> **Task**
Please state which course, according to the Advanced Big Data course description, students should have completed if they lack significant prior big data systems experience and instructor permission.

*** Passage provided

Carnegie Mellon University

Advanced Big Data 

Instructor CEU Units # of Lectures Hours per Week Tuition
Ravi Starzl
4.8 12 8-10 $2,700

Course Objectives

This course will teach you the advanced skills required to create and deploy custom Big Data Analytics solutions using sophisticated machine learning based analysis. You will deploy MapReduce learning algorithms written in your own code, as well as pre-packaged learning algorithms on the Spark platform. Throughout the course, you will work with a single large dataset and progressively engineer better solutions to the analytic task given. Most of the work in this course will be team based task oriented competitive engineering.

Upon course completion students will:

  • Know how to write and deploy ensemble methods for MapReduce.
  • Know how to configure and use Spark for analytics.
  • Understand the principles that enable machine learning.
  • Know how to implement a variety of machine learning algorithms.
  • Understand where and when supervised or unsupervised learning methods are most applicable and which will lead to best results.
  • Properly utilize validation methods to make accurate estimates of model performance in the real world.
  • Develop practical skills and intuition for reasoning with results of analysis.
  • Develop better skills for communicating results.

Prerequisites

Students considering this course should have completed the Introduction to Big Data Systems and Analytics course or alternatively have significant prior big data systems experience and instructor permission. Students should be familiar with Java, Pig, and Hive, be familiar with the installation and configuration of hadoop in a single-node distribution configuration, comfortable with using command line interfaces, have knowledge of basic distributed computing concepts, be comfortable with undergraduate college level probability and statistics, and have good debugging skills.

******
*** Information supplied

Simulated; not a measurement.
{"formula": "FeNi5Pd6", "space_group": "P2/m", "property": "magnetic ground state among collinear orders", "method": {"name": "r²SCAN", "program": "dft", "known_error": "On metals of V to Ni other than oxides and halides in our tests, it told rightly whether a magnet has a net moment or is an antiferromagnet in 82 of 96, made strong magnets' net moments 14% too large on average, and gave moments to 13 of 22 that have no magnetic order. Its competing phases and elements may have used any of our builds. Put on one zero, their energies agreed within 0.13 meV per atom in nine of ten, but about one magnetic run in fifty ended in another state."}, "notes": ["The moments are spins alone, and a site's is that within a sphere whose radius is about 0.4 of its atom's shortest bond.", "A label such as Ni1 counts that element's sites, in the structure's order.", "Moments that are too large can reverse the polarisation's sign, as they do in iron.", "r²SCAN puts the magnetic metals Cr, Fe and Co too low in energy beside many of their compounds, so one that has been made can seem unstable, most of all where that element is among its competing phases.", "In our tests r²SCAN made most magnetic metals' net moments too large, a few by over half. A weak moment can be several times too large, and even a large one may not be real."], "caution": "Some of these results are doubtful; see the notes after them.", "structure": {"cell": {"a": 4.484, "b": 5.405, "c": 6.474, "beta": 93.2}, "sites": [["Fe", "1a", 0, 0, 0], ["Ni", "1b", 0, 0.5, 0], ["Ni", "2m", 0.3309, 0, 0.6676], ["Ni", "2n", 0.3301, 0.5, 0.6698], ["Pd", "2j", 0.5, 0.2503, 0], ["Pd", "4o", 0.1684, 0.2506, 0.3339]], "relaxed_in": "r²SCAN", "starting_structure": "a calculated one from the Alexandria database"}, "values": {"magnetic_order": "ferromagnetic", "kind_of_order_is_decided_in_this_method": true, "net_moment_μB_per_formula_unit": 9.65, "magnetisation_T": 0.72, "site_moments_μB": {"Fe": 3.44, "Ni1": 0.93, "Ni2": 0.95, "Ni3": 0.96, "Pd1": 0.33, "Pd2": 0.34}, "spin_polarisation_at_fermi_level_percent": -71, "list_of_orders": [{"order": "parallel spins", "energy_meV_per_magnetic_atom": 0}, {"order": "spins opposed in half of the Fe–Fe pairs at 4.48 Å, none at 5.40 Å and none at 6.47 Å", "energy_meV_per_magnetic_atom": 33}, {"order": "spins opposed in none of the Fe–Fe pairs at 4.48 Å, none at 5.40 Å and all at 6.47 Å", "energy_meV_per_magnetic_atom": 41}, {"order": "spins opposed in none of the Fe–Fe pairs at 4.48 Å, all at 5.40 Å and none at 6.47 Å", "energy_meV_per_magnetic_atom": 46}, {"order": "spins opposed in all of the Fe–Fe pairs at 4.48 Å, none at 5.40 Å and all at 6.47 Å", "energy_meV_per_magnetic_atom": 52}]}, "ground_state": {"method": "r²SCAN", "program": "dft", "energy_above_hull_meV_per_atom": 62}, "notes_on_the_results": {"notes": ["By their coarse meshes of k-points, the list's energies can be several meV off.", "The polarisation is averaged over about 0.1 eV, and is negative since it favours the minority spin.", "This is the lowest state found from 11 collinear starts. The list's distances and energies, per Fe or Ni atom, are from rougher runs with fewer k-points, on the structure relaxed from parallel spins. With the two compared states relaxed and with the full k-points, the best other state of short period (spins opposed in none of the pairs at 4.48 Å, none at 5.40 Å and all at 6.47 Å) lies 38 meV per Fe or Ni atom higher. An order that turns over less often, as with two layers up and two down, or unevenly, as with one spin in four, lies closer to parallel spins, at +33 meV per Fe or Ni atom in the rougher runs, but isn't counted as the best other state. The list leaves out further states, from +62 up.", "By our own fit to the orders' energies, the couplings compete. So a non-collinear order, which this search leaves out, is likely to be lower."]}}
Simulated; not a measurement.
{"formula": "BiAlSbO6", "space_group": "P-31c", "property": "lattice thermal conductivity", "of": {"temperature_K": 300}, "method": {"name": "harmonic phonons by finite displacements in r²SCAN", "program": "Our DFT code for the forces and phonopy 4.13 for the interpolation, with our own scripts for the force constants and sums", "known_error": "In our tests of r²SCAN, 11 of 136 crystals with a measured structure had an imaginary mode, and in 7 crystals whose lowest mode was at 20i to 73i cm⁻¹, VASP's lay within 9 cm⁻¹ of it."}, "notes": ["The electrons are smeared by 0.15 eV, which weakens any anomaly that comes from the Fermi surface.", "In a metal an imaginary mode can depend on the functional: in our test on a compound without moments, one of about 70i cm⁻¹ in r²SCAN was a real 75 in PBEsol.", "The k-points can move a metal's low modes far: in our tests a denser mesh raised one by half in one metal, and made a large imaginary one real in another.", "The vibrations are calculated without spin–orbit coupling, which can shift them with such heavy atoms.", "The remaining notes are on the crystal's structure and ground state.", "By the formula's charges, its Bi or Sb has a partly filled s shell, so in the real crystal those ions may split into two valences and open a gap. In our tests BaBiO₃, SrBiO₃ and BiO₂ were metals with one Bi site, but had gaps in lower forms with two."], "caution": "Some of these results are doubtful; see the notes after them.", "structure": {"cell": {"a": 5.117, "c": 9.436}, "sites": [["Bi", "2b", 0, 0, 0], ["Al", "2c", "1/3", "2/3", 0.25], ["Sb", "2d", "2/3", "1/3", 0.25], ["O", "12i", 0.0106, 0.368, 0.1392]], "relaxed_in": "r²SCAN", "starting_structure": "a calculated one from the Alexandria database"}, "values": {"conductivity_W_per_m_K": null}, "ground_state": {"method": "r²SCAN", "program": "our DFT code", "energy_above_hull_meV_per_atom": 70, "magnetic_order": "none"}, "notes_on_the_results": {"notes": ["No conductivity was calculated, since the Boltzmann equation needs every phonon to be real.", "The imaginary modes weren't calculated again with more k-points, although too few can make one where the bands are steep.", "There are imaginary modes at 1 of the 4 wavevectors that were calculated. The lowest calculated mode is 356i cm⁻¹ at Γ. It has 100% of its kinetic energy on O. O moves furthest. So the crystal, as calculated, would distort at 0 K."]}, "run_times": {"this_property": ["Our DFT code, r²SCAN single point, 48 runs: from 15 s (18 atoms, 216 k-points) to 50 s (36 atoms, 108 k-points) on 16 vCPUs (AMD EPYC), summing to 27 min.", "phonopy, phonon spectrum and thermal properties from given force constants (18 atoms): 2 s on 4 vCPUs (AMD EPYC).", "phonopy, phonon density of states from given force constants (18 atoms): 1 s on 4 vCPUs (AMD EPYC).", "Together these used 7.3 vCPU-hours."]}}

******

> **Solution for this task**
Introduction to Big Data Systems and Analytics